Please report how many lines below contain "nitride", writing nothing except the number.

Data items:
__________________________________________________
Simulation summary

Compound & Space group & Theory & Shear modulus of elasticity [GPa] & Young's modulus [GPa] & Poisson coefficient & Crystal density [g cm⁻³] & Bulk modulus (K) [GPa] & AU \\
\hline
Ti₂GeSi₃ & C222₁, orthorhombic & r²SCAN & 114 & 269 & 0.18 & 4.84 & 139 & 0.36 \\
Mg2Cu3Al2 & R-3m & r²SCAN & 47.8 & 121 & 0.26 & 4.48 & 82.7 & 0.81 \\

DFT results

[RPBE] YRhIn5 (space group P4/mmm), (112) surface, slab: large: RPBE adsorption energy of O = -0.85 eV, *CO adsorption energy ΔE from RPBE = -1.45 eV, ΔE(*O) − ΔE(*CO) (GGA-RPBE) = 0.595 eV
[a fit to the RPA's screening (on r²SCAN's bands)] Ag₂Ga₂Se₃Te (space group C2): range-separation parameter of the model dielectric function = 1.20 Å⁻¹
[r²SCAN] N₆Sc₅Zr (space group C2/m): calculated density = 4.83 g/cm^3, decomposition energy (negative if stable) = -8 meV atom⁻¹, cohesive energy of the solid = 6.73 eV atom⁻¹, DOS(E_F) = 0.13 per eV per atom
[r²SCAN] MoN₂Ti (space group P6₃/mmc), spin-restricted: calculated density = 7.33 g/cm^3, cohesive energy of the solid = 6.01 eV atom⁻¹, DOS(E_F) = 0.688 per eV per atom
[the study of a defect (r²SCAN, against HSE06's band edges)] verbeekite (palladium diselenide), fluorine interstitial: defect formation energy at mid-gap under the most favorable growth conditions = 1.39 eV, ΔE_f of the interstitial (E_F at mid-gap, μ of the pure element) = -0.82 eV
[r²SCAN] Bi₃LaO₁₂Ti₃ (space group Pc): r2SCAN-calculated ε_inf = 6.06
[r²SCAN] SbSiTe₃ (space group R3̄): magnetic moment per atom = 0.00 μB/atom
[HSE] MoN₄Zn₃ (space group Pmn2₁): calculated minimum direct band gap = 3.68 eV, bandgap calculated with spin–orbit coupling (SOC) = 3.39 eV, calculated density = 5.93 g/cm^3, decomposition energy (negative if stable) = -69 meV atom⁻¹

Computed values

PBEsol run on Ga4N3As in P3m1 finished: intrinsic resistivity at 300 K = 49 μΩ-cm
PBEsol run on Ti2NbC2Si in P-6m2 finished: intrinsic resistivity at 300 K = 47 μΩ-cm
r2SCAN run on PtPdGeSi in Pmn21, lattice fixed to that of PtNiGeSi finished: intrinsic resistivity at 300 K = 15 μΩ-cm
PBEsol run on Y2ZnSb in Amm2 finished: intrinsic resistivity at 300 K = 43 μΩ-cm
r2SCAN run on TaGa in Cmcm finished: intrinsic resistivity at 300 K = 21 μΩ-cm
r2SCAN run on YZn2Ga in Amm2 finished: intrinsic resistivity at 300 K = 29 μΩ-cm
PBEsol run on TiP4 in C2/m finished: intrinsic resistivity at 300 K = 24 μΩ-cm
PBEsol run on TaWB in Cmcm finished: intrinsic resistivity at 300 K = 13 μΩ-cm
PBEsol run on V2W3 in R-3m finished: intrinsic resistivity at 300 K = 6 μΩ-cm
PBEsol run on LaAuAlSi2 in I4mm finished: intrinsic resistivity at 300 K = 24 μΩ-cm
PBEsol run on IrNi2InB in P4/mmm finished: intrinsic resistivity at 300 K = 44 μΩ-cm
r2SCAN run on CuTiGe in I4/mmm finished: intrinsic resistivity at 300 K = 13 μΩ-cm
r2SCAN run on NiAgCu2 in P2/m finished: intrinsic resistivity at 300 K = 4 μΩ-cm
PBEsol run on V3Cu4 in P6/mmm finished: intrinsic resistivity at 300 K = 39 μΩ-cm
r2SCAN run on TiCuAl6 in Fm-3m finished: intrinsic resistivity at 300 K = 9 μΩ-cm
PBEsol run on RhCu2Al4 in I4/mmm finished: intrinsic resistivity at 300 K = 13 μΩ-cm
r2SCAN run on TiMoSi in Ima2 finished: intrinsic resistivity at 300 K = 54 μΩ-cm
PBEsol run on Nb2Zn in I4/mmm finished: intrinsic resistivity at 300 K = 42 μΩ-cm
PBEsol run on SrCuIn in C2/m, lattice fixed to that of SrAgIn finished: intrinsic resistivity at 300 K = 51 μΩ-cm
r2SCAN run on ZrW2AlC2 in P63/mmc, lattice fixed to that of ZrTa2AlC2 (remark: doubtful) finished: intrinsic resistivity at 300 K = 124 μΩ-cm
r2SCAN run on V3Pd4 in P6/mmm finished: intrinsic resistivity at 300 K = 32 μΩ-cm
r2SCAN run on CaNiSn3 in I4mm finished: intrinsic resistivity at 300 K = 24 μΩ-cm
PBEsol run on WRu2Ir in Ama2 finished: intrinsic resistivity at 300 K = 17 μΩ-cm
PBEsol run on Ti4TaIr3 in I4/mmm finished: intrinsic resistivity at 300 K = 31 μΩ-cm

cubic InPd3 (Pm-3m), -1% [001] uniaxial strain; DFT (PBEsol); volume 15.6 A^3/atom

compound & case & method & remark & segregation energy from an interstitial site in bulk Ir (negative if bound) (most stable site) [eV] \\
\hline
N at the coincidence interface of Ir(111) with O-terminated α-quartz SiO2(0001) & one solute atom per 0.83 nm², matched at 13:4 surface cells, rotated by 13.9°, SiO2 strained by -0.4% and -0.4% & GGA-PBEsol & not checked against measurements; an idealized interface, with no sites tried inside the SiO2; the partner has distorted & -2.13 \\
N at the coincidence interface of Ir(111) with N-terminated wurtzite AlN(000-1) & interfacial solute density of one atom per 0.77 nm², 4:3 surface cells in coincidence at 30°, AlN side strained by 1% and 1% & r²SCAN & not checked against measurements; an idealized interface, with no sites tried inside the AlN & -1.74 \\
fcc Ir Σ5 (001) twist grain boundary containing N & one impurity atom per 0.74 nm² & r²SCAN & this method missed its lab check & -0.86 \\
N at the Ir(111)/TiN(001) coincidence interface & interfacial solute density of one atom per 1.02 nm², 16:11 surface cells in coincidence at 4.3°, TiN side strained by 3.6% and 0.3% & RPBE & not checked against measurements; an idealized interface, with no sites tried inside the TiN & -1.95 \\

Simulation summary

compound; symmetry; theory; remark; volume [Å³ per atom]; experimental value
PbGeSSe; Pmn21; PET-OMAD-S (machine-learned potential); -; 24.1; -
corundum-type In2O3; R-3c; PBEsol; -; 13.0; volume 12.61 Å³/atom (diffraction)
Tl2Ni2Fe2Te3S; C2; PET-OMat-S (machine-learned potential); not the ground state; 23.1; -
In3AlN2P2; Cm; PBE; -; 19.1; -
α-arsenic; -; LDA; -; 20.3; volume 21.33 Å³/atom (78 K, diffraction)
TiMoN (titanium molybdenum nitride); Imma; PBEsol; -; 11.8; -
Ba2RuSnO6 (barium ruthenium tin oxide); Fm-3m; SevenNet-0 (machine-learned potential); -; 14.2; -
intermetallic Y2CuAu; Fm-3m; CHGNet 0.3.0 (machine-learned potential); -; 22.4; -
intermetallic LaCd4; Fmmm; r²SCAN+D3(BJ); -; 25.1; -
Mo5As4 (molybdenum arsenide); I4/m; PBEsol; -; 16.5; -
MoSiC2; P63mc; PBEsol; -; 11.5; -
Ni2Cu3; C2/m; SevenNet-l3i5 (machine-learned potential); -; 11.3; -
TiNbO4 (titanium niobium oxide); Cmmm; r2SCAN; -; 11.1; -
zinc metagermanate; C2/m; rigid-ion Morse (force field); -; 10.6; -
GeSi5; P21/m; r2SCAN; -; 20.5; -
intermetallic TiTaAl4; Amm2; PBEsol; -; 15.7; -
Si2GeC; P-4m2; PET-OMat-S (machine-learned potential); -; 15.3; -
intermetallic NiSn; Pnma; PBEsol; -; 16.2; NiSn (P63/mmc): volume 18.18 Å³/atom (diffraction)
Al3In; Pm-3m; LDA; -; 18.2; -
cubic potassium borohydride; F-43m; PBE; doubtful; 12.3; KBH4 (P42/nmc): volume 12.01 Å³/atom (diffraction)
AlGa2P2As; Cm; PBEsol; -; 21.0; -
InGa2ScO6; Cm; MACE-MPA-0 (machine-learned potential); doubtful: it relaxed to a cell whose proportions differ from the given one's by over 8%; 12.4; -
LaPtSi3 (lanthanum platinum silicide); Fmm2; CHGNet 0.3.0 (machine-learned potential); -; 18.5; -
Zn2Cd3S3Se2; R3m; PET-MAD-S 1.6+D3(BJ) (machine-learned potential); -; 23.9; -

Computed values

HSE06 hybrid DFT predicts that As2SrZn2 in I4/mmm has a theoretical energy gap of 0.68 eV.
r2SCAN meta-GGA predicts that Al2CuPd(110) surface in Fm-3m (10.6 Å slab) has a theoretical energy gap of 0.00 eV.
HSE06 hybrid DFT gives Mo13Ta3 in Pm-3m a theoretical energy gap of 0.00 eV.
HSE06 hybrid DFT gives a (010) slab of zinc titanium nitride (ZnTiN2) in Pna2_1 (9.7 Å slab) a theoretical energy gap of 2.97 eV.
HSE06 hybrid DFT predicts that the (110) surface of Li4UO5 in I4/m (14.2 Å film) has a theoretical energy gap of 4.05 eV.
HSE06 hybrid DFT gives CHf4N5Zr2 in C2/m a theoretical energy gap of 0.00 eV.
HISS predicts that AlNbNi2(110) surface in P4/mmm (13.7 Å slab) has a theoretical energy gap of 0.00 eV. In experiments on bulk AlNbNi2 (Heusler, Fm-3m), the band gap is 0 eV (a metal, no gap).
HSE06 hybrid DFT gives Al2BiSbO8 in Cmmm a theoretical energy gap of 2.10 eV.
r2SCAN meta-GGA gives Hf3IrRu2(101) surface in P4/mmm (9.2 Å slab) a theoretical energy gap of 0.00 eV.
HSE06 hybrid DFT predicts that the (100) surface of BaZnAl3 in I-4m2 (13.4 Å film) has a theoretical energy gap of 0.00 eV.
TASK gives CuLaOS in R3m a theoretical energy gap of 2.98 eV. Experiment gives CuLaOS (ZrCuSiAs type, P4/nmm) a band gap of 3.1 eV (direct).
DFT (PBEsol) predicts that CuRu4Ni3 in P2/m has a theoretical energy gap of 0.00 eV.
HSE06 hybrid DFT predicts that BeCd4Se4S in I-4 has a theoretical energy gap of 2.08 eV.
optPBE-vdW predicts that the (100) surface of BaCaZnP2 in Cmc21 (8.3 Å film) has a theoretical energy gap of 0.84 eV.
HSE06 hybrid DFT gives ordered ZnSe0.6Te0.4 in R3m a theoretical energy gap of 1.38 eV.
rev-vdW-DF2 gives a sheet of ZrTiS4 in P2/m (1 layer) a theoretical energy gap of 0.37 eV.
LAK predicts that Rb2PdSSe in Cm has a theoretical energy gap of 1.40 eV.
r2SCAN meta-GGA predicts that CrNb3 in C2/m has a theoretical energy gap of 0.00 eV.
MS0 predicts that ordered Hg0.4Zn0.6S0.4Te0.6(010) surface in Imm2 (4.2 Å slab) has a theoretical energy gap of 1.20 eV.
r2SCAN50 gives GaAl7Sb4As4 in Pmm2 a theoretical energy gap of 3.26 eV.
HSE06 hybrid DFT predicts that NbSi(001) surface in P2_13 (10.0 Å slab) has a theoretical energy gap of 0.00 eV.
HSE06 hybrid DFT predicts that O2Sc4Sn3Y2(101) surface in I4/mmm (12.8 Å slab) has a theoretical energy gap of 0.00 eV.
HSE12s predicts that Mo5NbTa2(100) surface in I4/mmm (11.2 Å slab) has a theoretical energy gap of 0.00 eV.
PBE0@PBE gives a (100) slab of hafnium(IV) oxide (HfO2) in P4_2/nmc (3.6 Å slab) (remark: doubtful: the cells may differ in a second way, such as a distortion that only some of them made, so their differences needn't come from the stated change) a theoretical energy gap of 6.30 eV. Measurements on HfO2 (phase not stated) find a band gap of 6.0 eV (gate oxide).
HSE06 hybrid DFT gives Ga2O7V2(010) surface in C2/m (4.3 Å slab) a theoretical energy gap of 1.93 eV.
HSE06 hybrid DFT predicts that the (010) surface of Ti2V2C3 in C2/m (6.0 Å film) has a theoretical energy gap of 0.00 eV.
HISS gives a (110) film of BaPdTe (about 11 Å thick (on the ordered crystal's own axes), with Sr for the outermost Ba) a theoretical energy gap of 1.29 eV.
PBEsol+SOC predicts that AlCoY2 in P4/mmm has a theoretical energy gap of 0.00 eV.
r2SCAN meta-GGA gives a (11-20) thin film of CoFeMn2 (ca. 7 Å thick, outermost manganese exchanged for nickel) a theoretical energy gap of 0.00 eV.
HSE06 hybrid DFT gives Au4In2Sb in R-3m a theoretical energy gap of 0.00 eV.
DFT (PBEsol) predicts that Ni3Pd(10-10) surface in R-3m (5.9 Å slab) has a theoretical energy gap of 0.00 eV.
HSEsol predicts that a (110) film of Pd3Te (about 14 Å thick) has a theoretical energy gap of 0.00 eV.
__________________________________________________
> **Task output**
2